#### [TASK PROMPT]
Using the biographical text on Binning, answer these questions briefly.
(a) What surname and arms did David Monro of Softlaw assume by deed of entail?
(b) Who edited the grammar published in 1849?
(c) In how many volumes was the journal of travel in Persia and Ceylon published in 1857?

#### [DOCUMENT EXCERPT]
The third son of David Monro of Softlaw (who by deed of entail assumed the surname and arms of Binning), by his second wife Isabella Blair, Binning enjoyed a career as an administrator in the East India Company Service in Madras. He was an enthusiastic linguist in Arabic, Persian and Hindi, in the pursuance of which he collected historic manuscripts and other examples of the use of these languages, and published "A grammar, with a selection of dialogues and familiar phrases, and a short vocabulary in modern Arabic" edited by Fletcher Hayes, in 1849. He travelled in the Cape of Good Hope and in Syria, the Holy Land, Arabia and Egypt in 1845-1847, but had to quit his post for health reasons in 1850. For the next two years he travelled again, in Ceylon and Persia, which he described in his published "Journal of two years' travel in Persia, Ceylon, etc.", (2 volumes, London, 1857).

#### [INPUT DATA]
Relaxed point defects in CaCN2 (R-3m)

Each is one defect in a periodic cell, named by the atoms that it adds and removes. Nearby atoms may have rearranged, and its site needn't be the most stable one. Unless it was free, the lattice is the bulk crystal's, which may come from another functional.

One interstitial Ca atom (C16Ca17N32, charge +2), relaxed in r2SCAN:
65
Lattice="7.3655 -4.2525 -4.9316 0 8.5049 -4.9316 7.3655 4.2525 4.9316" pbc="T T T"
Ca 9.208 5.315 -7.649
N 7.331 0.055 -6.204
N 5.53 3.194 -6.189
N 9.208 3.209 -6.176
N 3.713 6.325 -6.206
N 7.387 6.371 -6.176
N 11.028 6.372 -6.176
Ca 3.683 2.128 -4.902
Ca 7.324 2.12 -4.907
Ca 5.497 5.281 -4.905
Ca 9.207 5.318 -4.513
N 7.293 -2.081 -3.689
N 5.52 1.035 -3.73
N 9.207 1.046 -3.719
N 7.312 4.218 -3.668
N 11.103 4.22 -3.671
N 3.66 4.258 -3.728
N 1.846 7.357 -3.689
N 5.511 7.447 -3.721
N 12.904 7.447 -3.721
N 9.208 7.499 -3.668
C 7.194 -2.023 -2.456
C 5.557 1.053 -2.504
C 9.208 1.053 -2.485
C 3.691 4.283 -2.503
C 1.844 7.242 -2.456
C 5.517 7.447 -2.487
C 12.898 7.446 -2.487
C 7.356 4.247 -2.435
C 11.059 4.248 -2.439
C 9.207 7.453 -2.435
C 1.844 1.064 -2.335
N 5.59 1.069 -1.273
N 9.209 1.059 -1.255
N 12.828 1.072 -1.271
N 3.718 4.306 -1.272
N 5.521 7.449 -1.257
N 7.34 10.578 -1.272
N 7.412 4.282 -1.213
N 11.004 4.282 -1.216
N 9.206 7.393 -1.212
N 1.842 1.068 -1.091
Ca 3.819 -0.079 -0.205
Ca 1.842 3.346 -0.206
Ca 5.572 3.218 -0.088
Ca 12.847 3.213 -0.087
Ca 9.21 9.519 -0.084
Ca 7.38 0.041 0.026
Ca 11.038 0.039 0.025
Ca 9.206 3.194 0.027
Ca 3.727 6.369 0.025
Ca 7.367 6.375 0.029
Ca 5.556 9.539 0.024
N 7.35 2.142 1.203
N 11.067 2.143 1.2
N 3.762 2.166 1.243
N 5.532 5.289 1.203
N 7.389 8.51 1.202
N 9.211 5.314 1.371
C 7.345 2.105 2.428
C 11.072 2.105 2.426
C 5.495 5.308 2.429
C 7.358 8.536 2.428
C 3.859 2.226 2.475
Ca 7.231 4.174 4.726

One interstitial Ca atom (C16Ca17N32, charge +1, atomic moments summing to 0.5 μB), loosely relaxed in r2SCAN:
65
Lattice="7.3655 -4.2525 -4.9316 0 8.5049 -4.9316 7.3655 4.2525 4.9316" pbc="T T T"
Ca 9.211 5.32 -7.419
N 7.334 0.011 -6.193
N 5.536 3.198 -6.2
N 9.208 3.159 -6.164
N 3.674 6.351 -6.193
N 7.341 6.396 -6.165
N 11.079 6.398 -6.167
Ca 3.702 2.135 -4.932
Ca 7.339 2.102 -4.936
Ca 5.492 5.306 -4.936
Ca 9.206 5.315 -4.417
N 7.344 -2.112 -3.689
N 9.208 1.026 -3.731
N 5.521 1.056 -3.717
N 3.678 4.25 -3.719
N 7.271 4.196 -3.671
N 11.141 4.197 -3.674
N 1.845 7.413 -3.688
N 5.495 7.455 -3.732
N 9.208 7.542 -3.671
N 12.92 7.455 -3.731
C 7.16 -2.007 -2.459
C 9.208 1.039 -2.5
C 5.536 1.075 -2.489
C 3.7 4.257 -2.491
C 1.843 7.206 -2.458
C 5.506 7.452 -2.5
C 12.911 7.453 -2.499
C 7.309 4.221 -2.438
C 11.105 4.221 -2.441
C 9.207 7.504 -2.438
N 1.843 1.067 -1.282
N 5.548 1.09 -1.258
N 9.209 1.052 -1.269
N 12.868 1.09 -1.258
N 3.716 4.263 -1.261
N 5.516 7.45 -1.269
N 7.376 10.605 -1.259
N 7.367 4.258 -1.215
N 11.048 4.258 -1.218
N 9.207 7.444 -1.215
Ca 1.841 3.236 -0.152
Ca 3.726 -0.024 -0.149
Ca 7.358 0.037 -0.005
Ca 11.06 0.034 -0.005
Ca 5.547 3.201 -0.013
Ca 9.207 3.17 -0.006
Ca 12.873 3.198 -0.013
Ca 3.711 6.354 -0.003
Ca 7.347 6.388 -0.001
Ca 5.563 9.56 -0.007
Ca 9.209 9.552 -0.015
N 3.71 2.139 1.241
N 7.369 2.13 1.214
N 11.05 2.131 1.212
N 5.532 5.309 1.215
N 9.208 5.312 1.189
N 7.373 8.502 1.212
C 7.373 2.113 2.442
C 11.043 2.112 2.44
C 5.516 5.328 2.443
C 9.208 5.315 2.416
C 7.351 8.509 2.44
C 3.895 2.247 2.47
Ca 7.325 4.229 4.784

One interstitial C atom (C17Ca16N32, charge +4), relaxed in r2SCAN:
65
Lattice="7.3655 -4.2525 -4.9316 0 8.5049 -4.9316 7.3655 4.2525 4.9316" pbc="T T T"
C 9.221 3.591 -7.509
C 10.712 6.177 -7.512
C 7.741 6.163 -7.36
N 9.213 3.256 -6.367
N 11.005 6.353 -6.372
N 7.284 0.102 -6.211
N 5.487 3.187 -6.174
N 3.708 6.266 -6.2
N 7.407 6.353 -6.232
Ca 9.166 -0.634 -5.093
Ca 14.348 8.326 -5.099
Ca 3.713 2.121 -4.869
Ca 7.295 2.187 -4.921
Ca 5.513 5.233 -4.88
Ca 9.212 5.313 -4.72
N 1.853 8.137 -3.83
N 7.977 -2.477 -3.676
N 5.581 1.001 -3.722
N 9.2 1.224 -3.699
N 3.626 4.279 -3.701
N 7.372 4.253 -3.664
N 11.044 4.258 -3.676
N 5.591 7.402 -3.725
N 9.211 7.438 -3.667
N 12.756 7.373 -3.701
C 5.608 1.05 -2.498
C 12.833 1.059 -2.508
C 9.196 1.165 -2.466
C 3.678 4.303 -2.476
C 14.71 4.304 -2.509
C 5.554 7.427 -2.493
C 12.8 7.405 -2.468
C 7.321 10.606 -2.479
C 11.102 10.563 -2.501
C 7.424 4.276 -2.433
C 11 4.283 -2.444
C 9.218 7.377 -2.436
C 2.006 0.973 -1.867
N 5.629 1.098 -1.265
N 12.763 1.091 -1.278
N 5.516 7.452 -1.266
N 9.193 1.1 -1.241
N 3.728 4.324 -1.244
N 7.466 4.299 -1.205
N 10.963 4.303 -1.216
N 9.219 7.325 -1.208
N 7.332 10.549 -1.247
N 1.577 1.218 -0.689
Ca 4.02 -0.197 -0.23
Ca 5.601 3.244 -0.13
Ca 12.815 3.234 -0.134
Ca 9.204 9.468 -0.132
Ca 10.962 0.038 0.015
Ca 3.749 6.42 0.031
Ca 7.322 6.402 -0.027
Ca 5.524 9.491 0.031
Ca 7.432 0.055 0.05
Ca 9.226 3.165 0.062
C 1.815 1.081 0.739
N 3.088 1.777 1.099
N 11.128 2.11 1.207
N 7.311 2.161 1.227
N 5.536 5.278 1.198
N 7.405 8.509 1.198
N 9.567 5.116 1.891

One interstitial C atom (C17Ca16N32, charge +3, atomic moments summing to 0.5 μB), loosely relaxed in r2SCAN:
65
Lattice="7.3655 -4.2525 -4.9316 0 8.5049 -4.9316 7.3655 4.2525 4.9316" pbc="T T T"
C 9.203 3.632 -7.493
C 10.578 6.142 -7.441
C 7.924 6.089 -7.296
N 9.221 3.141 -6.396
N 11.089 6.395 -6.373
N 7.343 6.404 -6.262
N 7.282 0.09 -6.203
N 5.49 3.186 -6.165
N 3.673 6.291 -6.19
Ca 4.001 8.329 -5.105
Ca 14.356 8.346 -5.057
Ca 9.168 -0.66 -5.032
Ca 3.713 2.113 -4.873
Ca 7.326 2.195 -4.937
Ca 11.088 2.173 -4.914
Ca 5.547 5.27 -4.934
Ca 9.2 5.337 -4.937
Ca 12.859 5.269 -4.927
N 1.835 8.133 -3.834
N 7.951 -2.481 -3.683
N 5.592 1.02 -3.715
N 9.204 1.239 -3.689
N 3.655 4.28 -3.695
N 7.403 4.273 -3.682
N 11.014 4.274 -3.69
N 5.594 7.399 -3.71
N 9.208 7.406 -3.674
N 12.75 7.365 -3.69
C 5.6 1.071 -2.491
C 12.839 1.075 -2.502
C 9.199 1.174 -2.458
C 3.693 4.294 -2.468
C 7.436 4.283 -2.452
C 10.999 4.284 -2.457
C 14.7 4.295 -2.501
C 5.56 7.423 -2.48
C 12.8 7.402 -2.459
C 7.341 10.6 -2.472
C 11.078 10.565 -2.49
C 9.218 7.368 -2.445
C 1.981 0.984 -1.898
N 5.601 1.122 -1.259
N 12.769 1.108 -1.274
N 5.528 7.445 -1.253
N 9.195 1.106 -1.234
N 3.731 4.305 -1.235
N 7.454 4.292 -1.219
N 10.994 4.289 -1.226
N 9.224 7.342 -1.212
N 7.355 10.563 -1.239
N 1.587 1.221 -0.712
Ca 5.595 3.233 -0.091
Ca 12.84 3.218 -0.08
Ca 9.208 9.481 -0.098
Ca 7.423 0.008 0.002
Ca 10.969 0 -0.014
Ca 7.328 6.401 -0.031
Ca 9.235 3.177 0.06
C 1.794 1.091 0.732
N 3.067 1.77 1.128
N 7.327 2.137 1.234
N 11.116 2.089 1.217
N 5.542 5.293 1.204
N 7.388 8.502 1.205
N 9.526 5.129 1.852

N in place of one Ca atom (C16Ca15N33, charge +1), loosely relaxed in r2SCAN:
64
Lattice="7.3655 -4.2525 -4.9316 0 8.5049 -4.9316 7.3655 4.2525 4.9316" pbc="T T T"
C 6.019 3.389 -7.689
C 11.072 6.354 -7.354
N 5.737 3.471 -6.544
N 7.327 0.034 -6.202
N 3.628 6.327 -6.161
N 9.162 3.168 -6.082
N 11.067 6.342 -6.116
N 7.348 6.372 -6.059
Ca 7.347 8.454 -4.95
Ca 9.13 -1.185 -4.929
Ca 10.984 2.023 -4.926
Ca 7.399 2.072 -4.861
Ca 12.72 5.024 -4.927
Ca 9.151 5.286 -4.912
Ca 5.516 5.389 -4.874
N 14.265 7.702 -4.926
Ca 3.607 8.493 -4.939
Ca 1.907 5.251 -4.809
N 13.456 7.222 -3.986
N 9.185 0.982 -3.664
N 5.49 1.104 -3.692
N 10.952 4.145 -3.667
N 3.742 4.177 -3.711
N 7.292 4.206 -3.691
N 5.53 7.51 -3.703
N 9.232 7.456 -3.692
N 7.317 -1.885 -3.571
N 2.062 7.247 -3.588
C 1.939 1.096 -2.552
C 5.531 1.089 -2.46
C 12.75 1.087 -2.533
C 3.68 4.192 -2.479
C 7.319 4.186 -2.461
C 14.686 4.264 -2.497
C 5.495 7.408 -2.481
C 9.214 7.47 -2.461
C 11.006 10.573 -2.46
C 7.335 -2.011 -2.364
C 9.143 1.032 -2.44
C 11.023 4.217 -2.442
C 1.924 7.34 -2.378
N 2.052 1.144 -1.344
N 12.613 1.16 -1.322
N 3.614 4.211 -1.256
N 5.468 7.305 -1.256
N 5.569 1.067 -1.228
N 9.108 1.082 -1.208
N 7.35 4.171 -1.231
N 11.089 4.296 -1.219
N 9.195 7.48 -1.231
N 6.909 11.004 -0.926
Ca 10.951 0.031 -0.108
Ca 5.444 3.205 -0.058
Ca 12.899 3.133 0.016
Ca 9.262 3.226 -0.045
Ca 7.351 6.312 -0.004
Ca 11 6.339 0.032
N 9.196 5.297 1.142
N 11.015 2.057 1.241
N 5.507 5.269 1.169
N 7.315 8.494 1.198
N 3.711 2.114 1.283
N 7.475 2.459 1.621
C 7.282 2.656 2.77

N in place of one Ca atom (C16Ca15N33, charge +3), loosely relaxed in r2SCAN:
64
Lattice="7.3655 -4.2525 -4.9316 0 8.5049 -4.9316 7.3655 4.2525 4.9316" pbc="T T T"
C 8.927 3.568 -7.582
C 7.555 5.881 -7.601
C 11.016 6.358 -7.416
N 7.357 6.182 -6.467
N 9.067 3.27 -6.437
N 10.994 6.353 -6.189
N 7.415 -0.018 -6.139
N 5.559 3.216 -6.067
N 3.707 6.431 -6.145
Ca 7.331 2.108 -4.885
Ca 3.727 2.164 -4.948
Ca 5.496 5.293 -4.878
Ca 12.933 5.388 -4.919
Ca 9.281 5.346 -4.803
N 7.702 -2.702 -3.95
N 1.571 7.956 -3.932
N 5.506 1 -3.725
N 9.239 1.13 -3.72
N 11.057 4.22 -3.681
N 3.605 4.284 -3.729
N 7.414 4.266 -3.717
N 5.626 7.426 -3.715
N 9.193 7.456 -3.684
N 12.686 7.338 -3.578
C 12.788 1.123 -2.561
C 5.549 1.033 -2.498
C 9.242 1.102 -2.486
C 3.655 4.29 -2.501
C 7.428 4.288 -2.482
C 11.019 4.268 -2.451
C 9.202 7.425 -2.453
C 5.586 7.463 -2.481
C 3.713 -2.083 -2.449
C 0.055 4.262 -2.442
C 12.803 7.402 -2.371
N 12.699 1.199 -1.351
N 5.592 1.069 -1.269
N 9.235 1.065 -1.259
N 3.705 4.296 -1.273
N 7.434 4.305 -1.253
N 5.535 7.497 -1.257
N 7.37 10.524 -1.318
N 10.987 4.317 -1.221
N 9.217 7.402 -1.222
N 1.652 0.919 -0.758
Ca 5.561 3.218 -0.05
Ca 12.847 3.188 -0.113
Ca 9.181 9.581 -0.109
Ca 3.895 0.008 -0.016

#### [EXERCISE ANSWER]
(a) Binning
(b) Fletcher Hayes
(c) Two volumes